Complexity creates more failure points than teams can track


Line-item complexity is not just “more lines.” It is more ways for the truth to break.


Here are common complexity multipliers that increase risk:


  • Multiple pricing structures (contract pricing, list pricing, project pricing)

  • Time-based pricing updates and renewals

  • Substitutions and backorders that change the cost structure

  • Unit and packaging variability that changes effective unit cost

  • Fee layers (freight, fuel, handling, service) that drift over time

  • SKU and description changes that disrupt matching and comparisons

  • Split shipments that multiply charges and exceptions

  • Multiple approvers where responsibility becomes fragmented


None of these are unusual. They are normal operations. The issue is that each one creates a chance for pricing behavior to change without being noticed.


The illusion: better people will fix a complexity problem


When margin is under pressure, leaders often respond by asking teams to tighten up, pay attention, and review more carefully. That can work temporarily. It rarely holds.


Complexity beats vigilance over time because vigilance is inconsistent. People change. Workload spikes. Close week hits. Peak season arrives. The business grows. Processes stretch. The same invoice patterns return, and “careful review” becomes occasional again.

That is why the hidden tax exists. A business can be full of capable people and still leak margin because the system is not designed to verify pricing behavior at scale.
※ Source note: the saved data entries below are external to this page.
Computed values

Mg<sub>2</sub>In<sub>2</sub>Se<sub>5</sub> (P-3m1), carriers: holes, per-atom: 0.1 / PBEsol / superconducting transition temperature at a doping of 0.1 holes per atom 4.2 K / superconducting T<sub>c</sub> from an anisotropic calculation at a hole concentration of 0.1 per atom 4.4 K / electron-phonon coupling constant λ at a doping of 0.1 holes per atom 1.14 / logarithmically averaged phonon frequency ω<sub>ln</sub> for hole doping of 0.1 per atom 4.4 meV
Hf6NiTe2 (P-62m) / r²SCAN / volumetric mass density 12.52 g cm⁻³ / energy relative to competing phases -5 meV atom⁻¹ / cohesive energy 5.77 eV/atom / N(E<sub>F</sub>) 0.44 per eV per atom
Li2ZnSnS4 (Pc), temperature: 300, mass of: Li, mass: 63.5 / Boltzmann equation in r2SCAN, with Li's mass set to 63.5 / relative coherence contribution to the lattice thermal conductivity at 300 K (BTE, r2SCAN, one element's mass changed) 2.81 % / 4-phonon to total scattering rate ratio τ<sub>4ph</sub>⁻¹/τ<sub>tot</sub>⁻¹ for heat-carrying modes with one element's mass rescaled (phonon BTE, r2SCAN, 300 K) 12.8 % / Λ<sub>50</sub> at 300 K (phonon BTE, r2SCAN, mass of one element changed) 155.7 nm / BTE-calculated LTC along the a axis at 300 K using r2SCAN with one element assigned a different mass 6.85 W/m·K / b-axis lattice thermal conductivity at 300 K (BTE, r2SCAN) with the atomic mass of one element changed 6.48 W/m·K / r²SCAN Boltzmann transport lattice thermal conductivity κ<sub>lat</sub> along c at 300 K with an artificial mass for one element 6.31 W/m·K
TmHgO (001) (P4/nmm) / r²SCAN / work function φ 3.32 eV
Hf<sub>3</sub>Si<sub>2</sub> (211) (P4/mbm) / r²SCAN / surface energy σ 2.11 J/m^2
Y<sub>4</sub>CoCu<sub>3</sub> (Pmm2) / r²SCAN / volumetric mass density 5.91 g cm⁻³ / energy relative to competing phases 28 meV atom⁻¹ / cohesive energy 4.30 eV/atom / N(E<sub>F</sub>) 0.69 per eV per atom
Li<sub>3</sub>AuS<sub>2</sub> (Ibam), temperature: 300 / r²SCAN / phonon thermal conductivity along the c axis at 300 K from r2SCAN Boltzmann transport calculations 3.75 W/m·K / r2SCAN isotope effect P = (κ<sub>pure</sub> − κ<sub>nat</sub>)/κ<sub>nat</sub> on the lattice thermal conductivity at 300 K 0.7 %
BaMg<sub>2</sub>P<sub>2</sub> (P-3m1) / r²SCAN / magnetic moment per atom 0.00 μ_B/atom
Hf2ZrPb (Cmcm) / r²SCAN / ΔH<sub>f</sub> -0.12 eV/atom
Li<sub>2</sub>HfS<sub>3</sub> (021) (C2/m) / r²SCAN / surface energy σ 0.52 J/m^2
Ag<sub>6</sub>In (10-10) (R-3) / r²SCAN / surface energy σ 0.84 J/m^2
Zr2Nb2C3 (R-3m) / r2SCAN+rVV10, from the optical spectrum / plasma frequency of the conduction electrons 3.81 eV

What actually works: shift from invoice review to pattern verification


The goal is not to review every line item manually. The goal is to verify the right patterns automatically and route only true exceptions to humans.


Pattern verification focuses on the behaviors that create the most leakage:


  • pricing variance against recent history

  • supplier-to-supplier comparisons for comparable items

  • fee behavior that appears or drifts upward

  • unit or packaging changes that increase effective cost

  • repeated anomalies across many invoices


This changes the operating model. Humans stop being the detection engine and become the decision engine. The system finds what is out of band, and the team focuses attention where it matters.


The leadership mindset: complexity is not a flaw, it is a reality


Complexity is not going away. Most businesses want more SKUs, more suppliers, faster fulfillment, and more flexibility. That creates line-item density by design.


The leadership mistake is treating complexity as something people should “handle better.” The mature approach is accepting that complexity creates predictable error rates and building verification systems that reduce the impact.


This is the same logic used elsewhere in the business. Organizations do not try to “be careful” as a cybersecurity strategy. They implement monitoring and detection. They do not rely on “someone noticing” fraud. They implement controls. Supplier pricing deserves the same maturity.


A practical starting point


Before building a verification discipline, it helps to measure exposure. A baseline clarifies where risk is most likely hiding and which patterns deserve the most attention.



Once the baseline is clear, the next step becomes straightforward: define what “right” looks like, verify pricing behavior continuously, and stop paying the hidden tax of complexity.